I’m not sure of this mechanism is valid for recording (related code is too much distributed to follow quickly), but I know it is valid for validation. Perhaps the team can shed some light on this (@jesslynnrose).
I any case, I think distributing the load over time will be best, perhaps a “Language Week”?
Some more thoughts
Validation: You should also think of validating the sentences. If 50.000 people record 100 sentences on the average, you will have 5 million recordings to validate. On the minimum (5 sentence batch) you will have 250k. It will take many man-hours to validate them if it is done by few people (min 1000, max 25.000 man-hours).
Maybe saying “record N, validate 2*N” is a better goal for the campaign.

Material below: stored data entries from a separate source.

Compound; Symmetry; Case; measured; Functional; Bulk modulus [GPa]
Ni2Si; Pnma; -; bulk modulus = 147 GPa (orthorhombic Pbnm, x-ray diffraction); DFT (r2SCAN); 215
Bi2B9S9; P-1; no spin; -; r²SCAN+rVV10; 42
Pt3Cr3Te4; Cmmm; -; -; DFT (r2SCAN); 57
BaCu2O3; I41/amd; -; -; DFT (r2SCAN); 107
Nb1 Os8 Ta1; Amm2, #38; -; -; DFT (r2SCAN); 350
Hf3 Mg1 N5 Na1; Cm, #8; -; -; DFT (r2SCAN); 192
Fe21 Mg7 N1 O39 Zn2; Cm, #8; -; -; DFT (r2SCAN); 174
Hf2TaC2N; R-3m; -; -; DFT (r2SCAN); 284
Au1 Fe1 Pd2; P4/mmm, #123; -; -; DFT (r2SCAN); 170
Mo3 N4 V1; P6_3mc, #186; -; -; DFT (r2SCAN); 306
Fe6 Ga1 Ni1 Rh4; P2/m, #10; -; -; DFT (r2SCAN); 198
B1 Be1 W1; P-62m, #189; -; -; DFT (r2SCAN); 284
F1 K1 Nb4 O5; P4/mmm, #123; -; -; DFT (r2SCAN); 161
Mn2FeBe; Imm2; -; -; DFT (r2SCAN); 102
ScBN2; I-42d; -; -; DFT (r2SCAN); 236
O5 Sn1 V2; C2/c, #15; -; -; r²SCAN+U; 199
Al3 F17 Sn2; P-1, #2; -; -; DFT (r2SCAN); 45
Ac2Cu2O5; Pbam; -; -; r²SCAN+U; 144
BiRu3O9; P3c1; -; -; r²SCAN+rVV10; 137
Fe1 La6 Ru1; P2_1/m, #11; -; -; DFT (r2SCAN); 34
MnF3; P212121; -; -; r²SCAN+U+rVV10; 35
Hf5 Mn1 Sb2; I4/mcm, #140; -; -; DFT (r2SCAN); 121
Ag1 F6 Fe1 Rb1; Imm2, #44; -; -; r²SCAN+U; 61
GeS2; Cc; -; GeS2 (amorphous): bulk modulus = 13.5 GPa; r²SCAN+rVV10; 17
As2 Ge1 In3 Sb1 Sn1; R3m, #160; -; -; DFT (r2SCAN); 52
Fe1 Si1 Y1; Pnma, #62; -; -; DFT (r2SCAN); 93
Cs10 Ge4 Mo1 S16; Cm, #8; -; -; DFT (r2SCAN); 10
Ba3 Ge2 Sn4; C2/m, #12; -; -; DFT (r2SCAN); 40
As7 In8 Sb1; F-43m, #216; -; -; r²SCAN+rVV10; 58
Cd2AlAsS2; R3m; -; -; r²SCAN+rVV10; 67
Tl2BeSnTe4; I-42m; -; -; r²SCAN+rVV10; 29
Hf3PtC2; P63/mmc; -; -; DFT (r2SCAN); 210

Calculated properties

## Si: the Si(001) surface with 1 C, 2 F and 1 H added, and 1 Si removed, structure f2ffee
PBEsol results
total energy change from the initial state: -6.93 eV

Simulation summary

The Al_i (q = 0) defect in tetragonal lithium aluminate (P4_12_12) (32-atom cell, chemical potentials of the pure elements) was studied in BLYP (remark: doubtful: it includes the strain energy of another functional's geometry), where its formation enthalpy equals 5.40 eV.
rhombohedral antimony telluride (R-3m) was studied in PBE+D3(BJ), where its volume equals 31.2 Å³/atom. As measured, it has a volume of 31.24 Å³/atom (diffraction).
orthorhombic Ti2WMoSi4 (Pmm2) was studied in DFT (PBE), where its D(E) averaged from about 0.4 eV below to about 0.4 eV above E_F equals 0.446 states/eV per atom.
Within DFT (PBEsol), the (100) surface plane of tetragonal zirconia (P4_2/nmc) (film 7.2 angstroms in thickness) is found to have an ionization potential of 5.91 eV.
Within AM05, the (010) surface plane of orthorhombic GaAl2PAs2 (Imm2) (film 6.0 angstroms in thickness) is found to have a CBM depth below vacuum of 4.79 eV.
Within SevenNet-0 (machine-learned potential), a neutral Te-on-Bi antisite in a sheet of BiSbSeTe2 (20-atom cell, from the pure elements) is found to have a formation enthalpy of 0.85 eV.
The (11-20) surface plane of rhombohedral HfZrCN (R3m) (film 6.5 angstroms in thickness) was studied in DFT (r2SCAN), where its calculated energy band gap equals 0.00 eV.
A nanosheet of Pb3BrCl5 was studied in DFT (PBEsol), where its CBM depth below vacuum equals 4.50 eV.
Within DFT (r2SCAN), Hf2Ti3MoN6 (Cm) is found to have an E_f of -1.65 eV per atom.
Within LAK, the Sb_Se defect in tetragonal iron selenide (P4/nmm) (Sb doping level: 12.5%) (remark: doubtful) is found to have a D(E) averaged from about 0.4 eV below to about 0.4 eV above E_F of 0.833 states/eV per atom.
Within PBE+D3(BJ), a nanosheet of monoclinic Sn2PtS4Se2 (C2/m) (1L) is found to have an E_f of -0.40 eV per atom.
triclinic MgZn3Si4N8 (P1) was studied in BLYP, where its average electron effective mass equals 0.32 mₑ.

Calculated properties

At the r²SCAN+SOC level, tetragonal ordered CdS$_{0.25}$Se$_{0.5}$Te$_{0.25}$ (I-42m) (remark: doubtful: it includes the strain energy of another functional's geometry) shows a ΔE$_{f}$ of -0.72 eV per atom.
According to rev-vdW-DF2, Cd2AsBr (I-42d, no. 122) (remark: doubtful: it includes the strain energy of another functional's geometry) has a ΔE$_{f}$ of -0.41 eV per atom.
According to DFT (PBEsol), tetragonal ordered Mg$_{0.8}$Zn$_{0.2}$S$_{0.8}$Te$_{0.2}$ (I-4) has a ΔE$_{f}$ of -1.15 eV per atom.
According to r2SCAN meta-GGA, trigonal Zr$_{2}$YN$_{3}$ (P-3m1) has a ΔE$_{f}$ of -1.97 eV per atom.
According to DFT (PBEsol), trigonal WAlYSe$_{6}$ (P312) has a ΔE$_{f}$ of -0.70 eV per atom.
At the r²SCAN+SOC level, hexagonal SnAu$_{4}$Lu (P6/mmm) shows a ΔE$_{f}$ of -0.42 eV per atom.
At the r2SCAN meta-GGA level, monoclinic ordered Mg$_{0.2}$Hg$_{0.8}$S$_{0.2}$Se$_{0.2}$Te$_{0.6}$ (Cm) shows a ΔE$_{f}$ of -0.43 eV per atom.
According to optB86b-vdW, ScIrCoIn (F-43m) has a ΔE$_{f}$ of -0.47 eV per atom.
According to vdW-DF-C09, orthorhombic Hg$_{2}$Cd$_{5}$S$_{6}$Se (Imm2) (remark: doubtful: it includes the strain energy of another functional's geometry) has a ΔE$_{f}$ of -0.60 eV per atom.
At the r2SCAN meta-GGA level, hexagonal ZnNaP (P6$_{3}$/mmc) (remark: doubtful: it includes the strain energy of another functional's geometry) shows a ΔE$_{f}$ of -0.56 eV per atom.
At the RPA@PBEsol level, cubic GaFeSi (F-43m) (remark: doubtful: it includes the strain energy of another functional's geometry) shows a ΔE$_{f}$ of 0.03 eV per atom.
At the DFT (PBEsol) level, CdMgSSe (Cm) shows a ΔE$_{f}$ of -0.96 eV per atom.
According to vdW-DF3-opt2, rhombohedral KAgH$_{2}$ (R3m) has a ΔE$_{f}$ of 0.25 eV per atom.
At the HSE06 hybrid DFT level, hexagonal Ga$_{2}$Cu$_{2}$ZrY (P-6m2) shows a ΔE$_{f}$ of -0.54 eV per atom.
According to PET-MAD-S 1.6 (machine-learned potential), monoclinic InSc$_{2}$Y$_{3}$N$_{6}$ (P2/m) has a ΔE$_{f}$ of -1.68 eV per atom.
According to r²SCAN-L, hexagonal PtCo$_{3}$Mo$_{2}$ (P-6m2) (remark: doubtful: it includes the strain energy of another functional's geometry) has a ΔE$_{f}$ of 0.15 eV per atom.
At the DFT (PBEsol) level, monoclinic ordered Mg$_{0.5}$Hg$_{0.5}$O (C2/c) shows a ΔE$_{f}$ of -1.54 eV per atom.
According to TPSS, cubic Cu$_{2}$ScLa (Fm-3m) has a ΔE$_{f}$ of -0.07 eV per atom.
At the HSE06 hybrid DFT level, MgIrZn (Imma) (remark: doubtful: it includes the strain energy of another functional's geometry) shows a ΔE$_{f}$ of -0.38 eV per atom.
According to DFT (PBEsol), Sc2SnN (R-3m) has a ΔE$_{f}$ of -1.40 eV per atom.
According to PET-OMat-S+D3(BJ) (machine-learned potential), cubic RuTiLiAs (F-43m) has a ΔE$_{f}$ of -0.67 eV per atom.
At the PET-OMat-S (machine-learned potential) level, Cd3Hg3S2Se4 (P-3m1) shows a ΔE$_{f}$ of -0.26 eV per atom.
At the MACE-MPA-0 (machine-learned potential) level, rhombohedral NbHfSiN (R3m) shows a ΔE$_{f}$ of -0.92 eV per atom.
At the rVV10 level, rhombohedral Y$_{3}$N$_{2}$ (R-3m) shows a ΔE$_{f}$ of -1.42 eV per atom.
Computed values

Pt12AuSb3 (P4/mmm, no. 123) | r²SCAN | average Pt Bader charge -0.27 e | average Au Bader charge 0.00 e | average Sb Bader charge 1.08 e
InPoI (P21/c, no. 14) | r²SCAN+rVV10 | theoretical lowest direct bandgap including spin-orbit interaction 1.03 eV
CoRhIr4 (Cmc21, no. 36) | r²SCAN | largest spin magnetic moment in an atom-centered sphere 2.14 Bohr magnetons | ΔE (lowest non-altermagnetic order minus lowest altermagnetic order) -33 meV per magnetic atom
LiIn2S3I (Cm) | HSE06 | theoretical Eg^dir 2.28 eV | bandgap calculated with spin–orbit coupling (SOC) 2.17 eV | theoretical lowest direct bandgap including spin-orbit interaction 2.17 eV
NiIr2Pd (R-3m) | r²SCAN | magnetization 0.13 T | spin polarization ratio at the Fermi level 17 %
C14H19NO3S (P-1, no. 2) | r²SCAN+rVV10 | effective mass of holes in the a direction 2.9 m_0 | m*h,∥c 18 m_0
Rb2KU2O7 (Cmcm, no. 63) | r²SCAN+U | magnetization 0.055 T
NbV5W6 (Immm) | r²SCAN | ΔHf -0.05 eV atom⁻¹
Fr2CaZn3F12 (R-3m, no. 166) | r²SCAN | ħω_p 1.22 eV | RMS Fermi velocity 1.83 ×10⁵ m/s | ρ0 × λ 65.3 ×10⁻¹⁶ Ω m² | plasma frequency along the direction where it is lowest 0.40 eV | largest principal plasma frequency 1.47 eV | ρ × λ (best axis) 45.8 ×10⁻¹⁶ Ω m²
ZrV4B2 (Cmmm, no. 65) | r²SCAN | shortest B–B bond length 1.78 angstrom | shortest V–B bond length 2.33 angstrom | shortest Zr–B bond length 2.58 angstrom
C16H20O2P2 (P21/c) | HSE06 | theoretical Eg^dir 3.49 eV | bandgap calculated with spin–orbit coupling (SOC) 3.40 eV
Hf2ON2 (P1, no. 1) | HSE06 | theoretical Eg^dir 3.21 eV | bandgap calculated with spin–orbit coupling (SOC) 3.13 eV | theoretical lowest direct bandgap including spin-orbit interaction 3.21 eV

Calculations on Rh<sub>3</sub>NiLa<sub>2</sub>Sb<sub>4</sub> (No. 115) with r²SCAN yield a number of electrons in occupied 4d states per Rh atom of 8.5, a mean energy of the filled rhodium 4d states measured from the Fermi level of -2.67 eV, a number of electrons in occupied 5s states per Sb atom of 1.5, a mean energy of the filled antimony 5s states measured from the Fermi level of -10.13 eV, a number of electrons in occupied 5p states per Sb atom of 3.3 and a mean energy of the filled antimony 5p states measured from the Fermi level of -3.76 eV.

Calculations on ZnAgKCl<sub>5</sub> (No. 15) with r2SCAN+rVV10 yield a V<sub>zz</sub>(K) of 1.48 ×10²¹ V/m², a quadrupole asymmetry parameter for potassium of 0.66, a K quadrupolar coupling constant C<sub>Q</sub> (absolute value) of 2.16 MHz, a position of the highest-frequency peak in the potassium NQR spectrum of 1.15 MHz, a V<sub>zz</sub>(Ag) of -9.11 ×10²¹ V/m² and a quadrupole asymmetry parameter for silver of 0.82.

Calculations on USCl<sub>3</sub> (No. 74) with r2SCAN+rVV10 yield a V<sub>zz</sub>(S) of -2.95 ×10²¹ V/m², a quadrupole asymmetry parameter for sulfur of 0.34, a S quadrupolar coupling constant C<sub>Q</sub> (absolute value) of 4.94 MHz and a position of the highest-frequency peak in the sulfur NQR spectrum of 2.52 MHz.

Calculations on cubic Ba2TaWO6 (Fm-3m, cubic) with r2SCAN+U yield a first-neighbor distance r(Ta–O) of 1.99 angstrom, a first-neighbor distance r(W–O) of 2.12 angstrom and a first-neighbor distance r(Ba–O) of 2.91 angstrom.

First-principles data

GGA-PBEsol run on V4PdGa3 (No. 115) finished: density = 7.90 g/cm³, energy above competing phases = 54 meV/atom, states at Fermi level = 1.00 per eV per atom
r2SCAN+rVV10 run on MgAl2S4 (No. 59), spin polarisation off finished: density = 2.65 g/cm³, cohesive energy = 4.46 eV/atom
optB86b-vdW run on CdGa2Te4 (R-3m) finished: density = 5.68 g/cm³, energy above competing phases = 86 meV/atom, states at Fermi level = 0.18 per eV per atom; vs observed: CdGa2Te4 (defect chalcopyrite, I-4): density 5.77 g/cm³
r²SCAN run on SrCaMoTe4 (No. 55) finished: density = 5.35 g/cm³, energy above competing phases = 252 meV/atom, cohesive energy = 3.67 eV/atom, states at Fermi level = 0.56 per eV per atom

Text-corpus: I can see that you have about 50k unrecorded sentences (see the text corpus tab here), so these also will be consumed rapidly and recorded many times. Also the existing text-corpus of ~77k will be re-recorded many more times.
Maybe some should also write sentences and validate them?
Support: People would need support, have questions, you would need to connect to them someway in case something is not right. So you need a medium, support channel, possibly IM like Telegram.
These are just some ideas…
I really hope everything goes well, I’m happy for you (and feel envy ).